It’s a twentieth century art form, so the materials you’re using are from the past. It can’t help but trigger some sort of nostalgia, even if it’s not often the filmmaker’s intention. Klahr has said that he uses material he remembers from his childhood, like the Superman comic books which feature in Pony Glass. For him, it’s a way of extending his childhood, so there is a little bit of nostalgia involved. He really lost himself in his own worlds as a kid, creating his own fictional stories with his characters. It’s kind of the same thing with collage. But his work isn’t necessarily nostalgic or sentimental, because he’s also critical. He creates his own stories using these materials. In some films, he rejects them, using old commercial images that once had great power. But when you see these 1950s pictures now, they’re totally powerless. It’s a different context.

Why do you think collage animation is so overlooked? Other artists also include pre-existing art in their works, even if they don’t do collage, like Gianluigi Toccafondo, for example.
When I started researching the topic in 2018, I was really surprised to find that there wasn’t anything about it, just sections on Larry Jordan, Terry Gilliam and Stan Vanderbeek, but nothing focused solely on collage because it had always come under cut-out animation. In my mind, it’s obviously a different genre. Toccafondo has some elements of collage in his work. I didn’t go into it too deeply in my book, but I hope somebody will in the future. That old film Cameraman’s Revenge (1912), by Starevich, also takes dead bugs and brings them back to life, and the Paul Bush film shown at Animateka’s opening (While Darwin Sleeps…, 2004) is a kind of collage too.

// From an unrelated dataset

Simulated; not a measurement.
{"formula": "Nd2InGe2", "space_group": "P4/mbm", "property": "orbital make-up of the electronic states", "method": {"name": "r²SCAN, with Löwdin's projections of the states", "program": "our DFT code", "known_error": "In our tests on 61 crystals, our DFT code and VASP agreed within 0.05 eV on a centre and 1 point on a share nine times in ten, but another choice of orbitals often changes a share by 10 to 60% of itself, and typically moves a centre by 0.1 eV, or by 0.3 for an early metal's d and 0.7 for a metal's p."}, "notes": ["Our DFT code projects the states on free atoms' orbitals, made orthogonal by Löwdin's method, and our own script averages over energy, so counts and shares are approximate.", "A shell's centre is the mean energy of the middle 80% of its filled states, over all its element's atoms, and its marks are the means around their 10% and 90% points. Its count includes its share of the bonds, so a formally empty shell has one too.", "Energies are from the Fermi level, and states are counted down to −17 eV. A shell may have gaps between its marks, so its centre is a mean and needn't be a level. Weight in a distant band can pull a mark far out, and the centre too.", "Densities of states are of both spins, and are converged to about 5%, except beside narrow peaks and in dips. Those at the Fermi level are averaged over about 0.1 eV, so beside a steep edge they take in its tail.", "The rest of the states lies in shells that aren't named, such as most elements' outer s, or in no orbital, as between the atoms. Most metals' empty p shells aren't projected on, so their neighbours' counts and shares take in part of that weight.", "The d shell of Nd is wide enough to take in part of the neighbours' states, so its weight in the filled states and at the Fermi level can be too high.", "These states are calculated without spin–orbit coupling, which would split In 5p.", "The remaining notes are on the crystal's structure and ground state.", "Nd is calculated as trivalent, with its 4f electrons held in the core, so their moment and levels are left out. Its PAW file is pslibrary's, regenerated with an added f projector that was set by agreement with VASP."], "structure": {"cell": {"a": 7.553, "c": 4.349}, "sites": [["Nd", "4g", 0.1801, 0.6801, 0], ["In", "2b", 0, 0, 0.5], ["Ge", "4h", 0.3826, 0.8826, 0.5]], "relaxed_in": "r²SCAN", "starting_structure": "a measured one from the Crystallography Open Database"}, "values": {"filled_shells": {"Nd 5d": {"electrons_per_atom": 2.2, "centre_eV": -2.31, "lower_mark_eV": -7.2, "upper_mark_eV": -0.4}, "In 5s": {"electrons_per_atom": 1.2, "centre_eV": -5.46, "lower_mark_eV": -8.3, "upper_mark_eV": -1.0}, "In 5p": {"electrons_per_atom": 1.9, "centre_eV": -2.79, "lower_mark_eV": -7.9, "upper_mark_eV": -0.9}, "Ge 4s": {"electrons_per_atom": 1.3, "centre_eV": -8.63, "lower_mark_eV": -10.2, "upper_mark_eV": -4.5}, "Ge 4p": {"electrons_per_atom": 2.8, "centre_eV": -2.68, "lower_mark_eV": -6.1, "upper_mark_eV": -1.0}}, "states_at_the_fermi_level_per_eV_per_atom": 0.41, "mean_states_per_eV_per_atom_in_ranges_from_the_fermi_level": {"−1.5 to 0 eV": 0.46, "−0.3 to 0 eV": 0.46, "0 to 0.3 eV": 0.36, "0 to 1.5 eV": 0.57}, "shares_at_the_fermi_level_percent": {"Nd 5d": 50, "Ge 4p": 19, "In 5s": 11, "In 5p": 10, "Ge 4s": 5, "the rest": 4}, "states_at_the_fermi_level_per_eV_per_atom_of_its_element": {"Nd 5d": 0.52, "In 5s": 0.23, "In 5p": 0.21, "Ge 4s": 0.052, "Ge 4p": 0.2}}, "ground_state": {"method": "r²SCAN", "program": "our DFT code", "energy_above_hull_meV_per_atom": 0, "magnetic_order_without_4f_moments": "none"}, "notes_on_the_results": {"notes": ["Within 1.5 eV of the Fermi level the density of states, per eV and atom and averaged over about 0.1 eV, is highest (1.05) at +1.35 eV. Within 1.5 eV of the Fermi level it is lowest (0.21) at −0.65 eV."]}, "run_times": {"this_property": ["Our DFT code, r²SCAN single point with density of states (10 atoms, 200 k-points, 1,215-point k-mesh for the density of states): 24 s on 16 vCPUs (AMD EPYC)."]}}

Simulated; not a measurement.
{"formula": "ScIr2Si2", "space_group": "P4/nmm", "property": "relaxed structure and formation energy", "method": {"name": "r²SCAN", "program": "our DFT code", "known_error": "On alloys and other crystals with few anions or none in our tests, it missed measured formation enthalpies by 0.05 eV per atom and volumes by 1.5% on average. Its competing phases and elements may have used any of our builds. Put on one zero, their energies agreed within 0.13 meV per atom in nine of ten, but about one magnetic run in fifty ended in another state."}, "notes": ["A learned potential took the relaxation's first steps, and DFT finished it. No distortion of lower symmetry was looked for, except any that an order of spins or orbitals brings, so the crystal may be unstable against one.", "The values with spin–orbit coupling rest on a further run, with no atom moved. All the others leave it out. In our tests on six compounds, our DFT code and VASP differed by 0.01 eV per atom on average in the coupling's effect on the formation energy.", "The hull is built from a list of measured and predicted phases of these elements, in the same method. Most of those were relaxed by a learned potential and then loosely by DFT, which in a few left the potential's cell as it was.", "In our tests the cohesive energies of 22 transition metals missed by 0.4 eV per atom on average, and a compound carries its elements' errors in proportion.", "The states at the Fermi level are averaged over about 0.1 eV.", "A label such as Ir1 counts that element's sites, in the structure's order.", "The formation energy is relative to hcp Sc (ferromagnetic in r²SCAN, unlike the real metal; the moments lower that metal by about 40 meV per Sc atom), fcc Ir and diamond Si."], "values": {"formation_energy_eV_per_atom": -1.032, "energy_above_hull_meV_per_atom": 26, "cohesive_energy_eV_per_atom": 6.55, "band_gap_eV": 0.0, "states_at_fermi_level_per_eV_per_atom": 0.44, "unenhanced_sommerfeld_coefficient_mJ_per_K2_per_mol_of_atoms": 1.03, "density_g_per_cm3": 10.2, "volume_Å3_per_atom": 15.8, "magnetic_order": "none", "formation_energy_with_spin_orbit_eV_per_atom": -1.02, "band_gap_with_spin_orbit_eV": 0.0, "states_at_fermi_level_with_spin_orbit_per_eV_per_atom": 0.47, "dimensions_of_bonding": 3, "is_polar": false, "nearest_neighbours_Å": {"Ir–Si": 2.31, "Sc–Ir": 3.06}, "neighbours": {"Sc": "8 Ir (4 at 3.06 and 4 at 3.18 Å) and 8 Si (4 at 3.07 and 4 at 3.15 Å)", "Ir1": "4 Si at 2.39 Å, 4 Ir at 2.84 Å and 4 Sc at 3.18 Å [distorted cuboctahedron]", "Ir2": "5 Si (1 at 2.31 and 4 at 2.39 Å) and 4 Sc at 3.06 Å", "Si1": "4 Ir at 2.39 Å, 4 Si at 2.84 Å and 4 Sc at 3.15 Å [distorted cuboctahedron]", "Si2": "5 Ir (1 at 2.31 and 4 at 2.39 Å) and 4 Sc at 3.07 Å"}, "lowest_mixture_of_other_formulas": [{"formula": "Sc4Ir7Si6", "space_group": "Im-3m", "share_of_atoms": 0.756, "formation_energy_eV_per_atom": -1.129, "structure_is_from": "the Materials Project"}, {"formula": "Ir3Si5", "space_group": "P2_1/c", "share_of_atoms": 0.178, "formation_energy_eV_per_atom": -0.666, "structure_is_from": "the Materials Project"}, {"formula": "ScIrSi", "space_group": "Pnma", "share_of_atoms": 0.067, "formation_energy_eV_per_atom": -1.234, "structure_is_from": "the Materials Project"}], "energy_above_that_mixture_meV_per_atom": 22}, "structure": {"origin_choice": 2, "cell": {"a": 4.019, "c": 9.784}, "sites": [["Sc", "2c", 0.25, 0.25, 0.2515], ["Ir", "2a", 0.75, 0.25, 0], ["Ir", "2c", 0.25, 0.25, 0.6323], ["Si", "2b", 0.75, 0.25, 0.5], ["Si", "2c", 0.25, 0.25, 0.8683]], "relaxed_in": "r²SCAN", "before_relaxation": {"source": "a calculated one from the Alexandria database", "space_group": "P4/nmm", "origin_choice": 2, "cell": {"a": 4.051, "c": 9.804}, "sites": [["Sc", "2c", 0.25, 0.25, 0.253], ["Ir", "2a", 0.75, 0.25, 0], ["Ir", "2c", 0.25, 0.25, 0.6313], ["Si", "2b", 0.75, 0.25, 0.5], ["Si", "2c", 0.25, 0.25, 0.8679]]}}, "notes_on_the_results": {"notes": ["The crystal lies 26 meV per atom above another structure of this formula, one built by analogy with a form of YIr₂Si₂, in space group I4/mmm. That structure has a formation energy of −1.058 eV per atom and 15.6 Å³ per atom, and is listed with 5 atoms in its primitive cell. On its own mesh of k-points, that structure's gap is zero in r²SCAN.", "No lower state came from starting with parallel or opposed spins."]}, "run_times": {"relaxation_and_ground_state": ["The learned potential PET-MAD, first guess at the structure, which DFT may not use (10 atoms): 11 s on 4 vCPUs (AMD EPYC).", "Our DFT code, r²SCAN single point, 10 runs: from 6 s (10 atoms, 196 k-points, light settings) to 31 s (20 atoms, 98 k-points, spin-polarised, light settings) on 4 vCPUs, summing to 2.3 min.", "Our DFT code, r²SCAN single point, 2 runs (20 atoms, 108 k-points, spin-polarised, light settings): 11 s each on 16 vCPUs (AMD EPYC).", "Our DFT code, r²SCAN relaxation (10 atoms, 256 k-points, 6 steps): 6 s on 16 vCPUs (AMD EPYC).", "Our DFT code, r²SCAN single point with band energies (10 atoms, 294 k-points, bands at 148 k-points): 6 s on 16 vCPUs (AMD EPYC).", "Our DFT code, r²SCAN single point with density of states (10 atoms, 147 k-points, 1,176-point k-mesh for the density of states): 14 s on 4 vCPUs (Intel Xeon).", "Our DFT code, r²SCAN+SOC single point with density of states (10 atoms, 147 k-points, 1,176-point k-mesh for the density of states): 17 s on 16 vCPUs (AMD EPYC).", "Together these used 25 vCPU-minutes."]}}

How did you approach writing a book about collage in the absence of any material?
When I became the director of the Ottawa Film Festival in the nineties, I had to teach myself all about independent animation. There weren’t any books about it back then, just about Disney, and maybe some mentions of Hank Mayer, Norman McLaren and the Quay brothers. I went to festivals, met animators, watched their DVDs or VHS tapes… It was a similar process to researching collage. I write in a very non-academic way and I don’t think of myself as a historian. I write to figure out what I actually think. The reader goes on this journey with me. I’ve always liked to mix writing styles, to make things personal. I’ve never liked those dry history books which don’t let us have an opinion. It’s supposed to be objective but there isn’t any objectivity, come on!

Do you think that AI, internet compilations and memes will bring about a second “golden age” of collage in digital form?
It’s already happening. When I was putting the programme together, I realised that collage is everywhere. Even in the music that I like, like Bob Dylan or the band Guided by Voices. It’s all collage. AI has become such a huge topic over the past year. It’s not all that different from collage, actually.